*WHAT TO PRODUCE*: Every line containing the word "direct" must be pulled from the records.

*SUPPLIED DATA*:
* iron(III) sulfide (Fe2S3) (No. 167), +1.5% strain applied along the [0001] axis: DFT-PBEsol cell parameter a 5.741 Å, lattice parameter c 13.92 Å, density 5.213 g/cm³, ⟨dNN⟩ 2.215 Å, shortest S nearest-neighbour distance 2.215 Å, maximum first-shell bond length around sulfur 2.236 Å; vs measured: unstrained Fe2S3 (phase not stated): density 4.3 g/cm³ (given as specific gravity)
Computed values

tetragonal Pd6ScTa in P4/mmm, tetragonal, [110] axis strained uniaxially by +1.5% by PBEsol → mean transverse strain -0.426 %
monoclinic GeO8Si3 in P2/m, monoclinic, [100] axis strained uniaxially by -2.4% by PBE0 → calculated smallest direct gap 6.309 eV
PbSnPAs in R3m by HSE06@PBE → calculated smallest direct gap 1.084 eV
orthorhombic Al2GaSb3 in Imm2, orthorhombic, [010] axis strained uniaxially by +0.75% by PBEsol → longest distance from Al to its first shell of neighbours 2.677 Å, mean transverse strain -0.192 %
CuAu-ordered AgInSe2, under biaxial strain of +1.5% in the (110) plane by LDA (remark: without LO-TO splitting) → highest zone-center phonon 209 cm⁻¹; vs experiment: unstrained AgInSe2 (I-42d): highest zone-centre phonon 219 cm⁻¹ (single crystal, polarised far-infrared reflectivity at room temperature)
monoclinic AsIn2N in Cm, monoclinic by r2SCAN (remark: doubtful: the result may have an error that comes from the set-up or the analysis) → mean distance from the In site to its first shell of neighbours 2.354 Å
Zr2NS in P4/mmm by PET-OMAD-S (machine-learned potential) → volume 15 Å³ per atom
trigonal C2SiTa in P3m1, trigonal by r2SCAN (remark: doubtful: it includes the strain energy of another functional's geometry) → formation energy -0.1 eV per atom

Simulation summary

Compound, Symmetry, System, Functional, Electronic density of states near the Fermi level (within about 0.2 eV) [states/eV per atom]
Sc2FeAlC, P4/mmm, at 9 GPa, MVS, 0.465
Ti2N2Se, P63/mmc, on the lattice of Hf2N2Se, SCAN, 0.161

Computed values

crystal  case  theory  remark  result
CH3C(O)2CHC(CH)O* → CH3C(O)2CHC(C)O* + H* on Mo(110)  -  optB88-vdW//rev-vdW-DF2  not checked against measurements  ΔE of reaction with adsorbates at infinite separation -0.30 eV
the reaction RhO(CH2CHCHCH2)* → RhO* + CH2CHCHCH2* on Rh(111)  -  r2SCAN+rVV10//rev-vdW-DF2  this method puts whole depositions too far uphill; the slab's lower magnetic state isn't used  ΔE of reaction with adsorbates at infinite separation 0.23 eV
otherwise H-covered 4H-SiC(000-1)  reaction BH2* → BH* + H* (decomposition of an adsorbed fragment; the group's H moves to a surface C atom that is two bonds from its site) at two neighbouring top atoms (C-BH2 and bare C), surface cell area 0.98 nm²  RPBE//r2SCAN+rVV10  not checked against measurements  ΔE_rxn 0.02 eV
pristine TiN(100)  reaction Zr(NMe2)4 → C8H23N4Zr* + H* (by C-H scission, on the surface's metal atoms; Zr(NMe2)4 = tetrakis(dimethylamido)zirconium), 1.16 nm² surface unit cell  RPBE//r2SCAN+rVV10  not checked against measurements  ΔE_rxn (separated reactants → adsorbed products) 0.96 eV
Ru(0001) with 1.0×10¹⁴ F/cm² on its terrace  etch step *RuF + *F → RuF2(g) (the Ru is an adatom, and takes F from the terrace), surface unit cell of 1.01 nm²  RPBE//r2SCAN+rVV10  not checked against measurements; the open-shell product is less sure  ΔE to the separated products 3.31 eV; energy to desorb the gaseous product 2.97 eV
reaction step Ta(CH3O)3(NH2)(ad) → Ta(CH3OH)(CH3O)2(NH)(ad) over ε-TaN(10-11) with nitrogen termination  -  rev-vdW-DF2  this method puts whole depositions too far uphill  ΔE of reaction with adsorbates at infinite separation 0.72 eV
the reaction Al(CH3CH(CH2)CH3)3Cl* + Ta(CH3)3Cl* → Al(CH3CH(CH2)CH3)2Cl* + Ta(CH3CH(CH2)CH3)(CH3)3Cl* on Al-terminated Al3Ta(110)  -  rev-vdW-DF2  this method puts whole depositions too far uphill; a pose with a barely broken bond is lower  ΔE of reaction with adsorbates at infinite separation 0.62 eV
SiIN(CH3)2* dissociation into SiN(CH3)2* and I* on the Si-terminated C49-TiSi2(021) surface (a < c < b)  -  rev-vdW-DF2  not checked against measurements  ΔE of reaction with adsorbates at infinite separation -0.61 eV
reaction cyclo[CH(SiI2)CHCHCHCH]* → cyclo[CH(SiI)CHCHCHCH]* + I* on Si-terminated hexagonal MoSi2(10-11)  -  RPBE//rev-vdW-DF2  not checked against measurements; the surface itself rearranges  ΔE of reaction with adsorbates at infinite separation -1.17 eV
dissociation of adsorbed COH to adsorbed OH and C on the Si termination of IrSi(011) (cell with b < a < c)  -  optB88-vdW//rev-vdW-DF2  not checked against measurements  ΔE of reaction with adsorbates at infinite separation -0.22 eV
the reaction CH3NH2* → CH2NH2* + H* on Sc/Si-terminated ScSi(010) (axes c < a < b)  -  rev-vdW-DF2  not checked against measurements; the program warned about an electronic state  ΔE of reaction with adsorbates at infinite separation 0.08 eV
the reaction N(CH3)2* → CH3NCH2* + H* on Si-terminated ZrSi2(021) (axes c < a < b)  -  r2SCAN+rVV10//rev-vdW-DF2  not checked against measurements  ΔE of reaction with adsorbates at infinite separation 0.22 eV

*REPLY TO THE TASK*:
monoclinic GeO8Si3 in P2/m, monoclinic, [100] axis strained uniaxially by -2.4% by PBE0 → calculated smallest direct gap 6.309 eV
PbSnPAs in R3m by HSE06@PBE → calculated smallest direct gap 1.084 eV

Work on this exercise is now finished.